B.C. youth wins big at Hereford show

OLDS, Alta. — The adults take notice when 16-year-old Cayley Brown leads one of her Herefords into the ring.

Brown, a seasoned exhibitor who has been showing since she was barely able to pat the muzzles of her cattle, has chalked up a series of impressive wins.

At the World Hereford Conference national show held in Olds July 17, she was awarded grand champion polled female and reserve champion bull up against seasoned competitors from across Canada. The female was also grand champion at the youth Bonanza show a day earlier.

A recent cross country move from Ontario to Princeton, B.C., where her parents, Phil and Catherine Brown, manage the Copper Kettle Ranch, has not fazed the vivacious teenager.

“I will be in cattle country so I’ll be able to do what I love,” she said between shows held July 16-17.

She has only eight cows but they have performed well.

Brown won grand champion female at the Royal Agriculture Winter Fair in Toronto last November, and her national champion bull, CB 57U Can Doo 102Y, was named reserve bull.

“I really like showing. I am very competitive,” she said.

She bought her champion cow, WLB 36N Beth ET 452S, from Bill and Nancy Biglieni of Douglas, Man.

Biglieni stood second to her at the national show with the reserve champion female.

“I tell her, I hate showing against you girls. She is focused and tough to show against,” Biglieni said.
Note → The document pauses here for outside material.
At the revTPSS level, Y5Pb3 (P63/mcm) shows a net magnetization of 0.00 Bohr magnetons per atom. According to r2SCAN, Nb2Ni21B6 (Fm-3m, #225) (without spin polarization) has a ρ_calc of 8.68 g/cm^3, a cohesive energy of 5.40 eV/atom and a density of states at the Fermi energy of 0.635 per eV per atom. According to r²SCAN+rVV10, MoTeSe (Pnma, #62) has a ρ_calc of 7.13 g/cm^3, an E_compound − E_competing phases of 15 meV/atom and a cohesive energy of 4.25 eV/atom. At the r2SCAN level, Mn6BP (C2, #5) shows a rigidity modulus of 88 GPa and an E-modulus of 203 GPa. According to r2SCAN, Sc2Al (P6_3/mmc, #194) has a mean atomic volume of 21.3 Å³ per atom. At the r2SCAN level, AuAl (Pnma, #62) shows an E_form of the lowest-energy stoichiometric antisite pair of 1.50 eV. According to r²SCAN, against HSE06's band edges, the Sn_Zr defect in cubic ZrW2O8 (P2_13, #198) has a donor transition level below the conduction band minimum of 4.06 eV, an acceptor ionization energy of 4.47 eV and a depth of the defect's deepest level from the nearer band edge of 1.12 eV. At the r²SCAN+rVV10 level, a (010)-oriented surface of KCuZrS3 (Cmcm, #63) shows an ionization potential (IP) of 2.16 eV. At the r²SCAN+rVV10, against HSE06's band edges level, the Bi_Te defect in Cd4TeSe3 (Pmm2, #25) shows an acceptor ionization energy of 1.03 eV, a photon energy ħω_max at the maximum of the defect emission band of 0.02 eV and a classical capture barrier of 0.00 eV. According to r2SCAN, Ge3N4 (P31c, #159) has a net magnetization of 0.00 Bohr magnetons per atom. At the r²SCANh level, Cs4MnF6 (R-3c, #167) shows a mean atomic volume of 22.8 Å³ per atom. At the r²SCAN+rVV10 level, the (31-1) surface of YSb15Br48 (Cm) shows an E_surf of 0.17 J/m2. According to HSE06, Mg2Al2Po5 (P-3m1, #164) has a calculated energy gap of 0.24 eV. According to r²SCAN+rVV10, a (2-1-16)-oriented surface of Zr2Te3 (R-3, #148) has a work function φ of 4.06 eV. According to HSE06 with spin-orbit coupling where it matters, averaged at 300 K, over all directions, Ga3AlP4 (I-42m, #121) has an average hole effective mass (HSE06) of 0.56 m0. At the r2SCAN level, a (211)-oriented surface of Tm3CdN (Pm-3m, #221) shows a work function φ of 3.17 eV. At the r2SCAN level, HgZnO2 (C2/c, #15) shows a compression modulus of 46 GPa. According to r2SCAN, rock-salt LiCl (Fm-3m) has a compression modulus of 35 GPa. Experiment gives it a bulk modulus of 31.53 GPa (rock salt, single crystal, from stiffness constants). According to r2SCAN, Ni3Bi2Sb (Cmcm, #63) (remark: with spin-orbit coupling) has an E_compound − E_competing phases of 67 meV/atom. According to r²SCAN+rVV10, MgNi2 (Fd-3m, #227) has a calculated energy gap of 0.00 eV. At the r2SCAN level, Hf2Re3Mn (P6_3/mmc, #194) shows a net magnetization of 0.00 Bohr magnetons per atom. At the r²SCAN+rVV10 level, RhSbSe (P2_13, #198) shows a mean atomic volume of 19.9 Å³ per atom. According to DD-r²SCANH with spin-orbit coupling, Ga2Se5 (C2/m) has an excess of the smallest direct bandgap over the fundamental bandgap at the DD-r2SCANH level of 0.33 eV. At the r²SCANh level, the neutral V_I defect in Rb4AuI3 (Cmmm, #65) shows a change in net spin moment caused by a single vacancy of 1 μB. According to HSE06, CaNb2O6 (Pmma, #51) has a calculated energy gap of 3.70 eV. According to NEVPT2, corundum-type Ga2O3 has a ⁴A2→⁴T2 transition energy of Cr³⁺ of 2.155 eV and an energy of the ⁴T1(F) ligand-field band of trivalent chromium of 3.18 eV. At the r2SCAN level, a (103)-oriented surface of La2Ni4GeP3 (P4mm, #99) (without spin polarization) shows an E_surf of 0.94 J/m2. At the HSE06 level, 2H-MoS2 (P63/mmc) shows a calculated direct band gap of 2.08 eV and a calculated band gap including spin-orbit coupling of 1.45 eV. At the r²SCAN+rVV10 level, CsCuZrS3 (Cmcm, #63) shows a compression modulus of 47 GPa. According to r2SCAN, a (112)-oriented surface of ZnInGeAs3 (Cm, #8) has an E_surf of 0.64 J/m2. According to RPA, on RPBE's structures, a (0001)-oriented surface of Ba3Ir2O9 (R-3m, #166) (sites: 1) has a CH3 adsorption energy (RPA) of 0.02 eV. At the r²SCAN+rVV10 level, Ag2PbSe2S (Cmc2_1, #36) shows a ΔE_f of -0.13 eV/atom.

However, he appreciates the teenagers competing in the junior and open shows because they are the next generation.

Lance Leachman, judge of the junior show, said he goes easier on the youngsters than he might competitors in an adult event. Some exhibitors are pre-schoolers and some may be showing for the first time.

Leachman, an alumni of the junior Hereford program, said he appreciates the value of youth shows because it teaches life skills and builds confidence in an adult world.

“It teaches them a lot of skills in hard work and responsibility,” he said. “A lot of those kids go on to be successful whether they are in the livestock or another career.”

The junior show was the first time a world Hereford event offered such a program. More than 100 young people entered with about 40 being international guests who had never participated in a junior event. Many of their associations do not dedicate activities for the younger than 21 group, said Gordie Klein, chair of the junior committee for the national Bonanza show.

Bonanza, a national junior show run by the Canadian Hereford Association, is held in a different province each year. This international gathering was a modified version so that more youngsters could participate.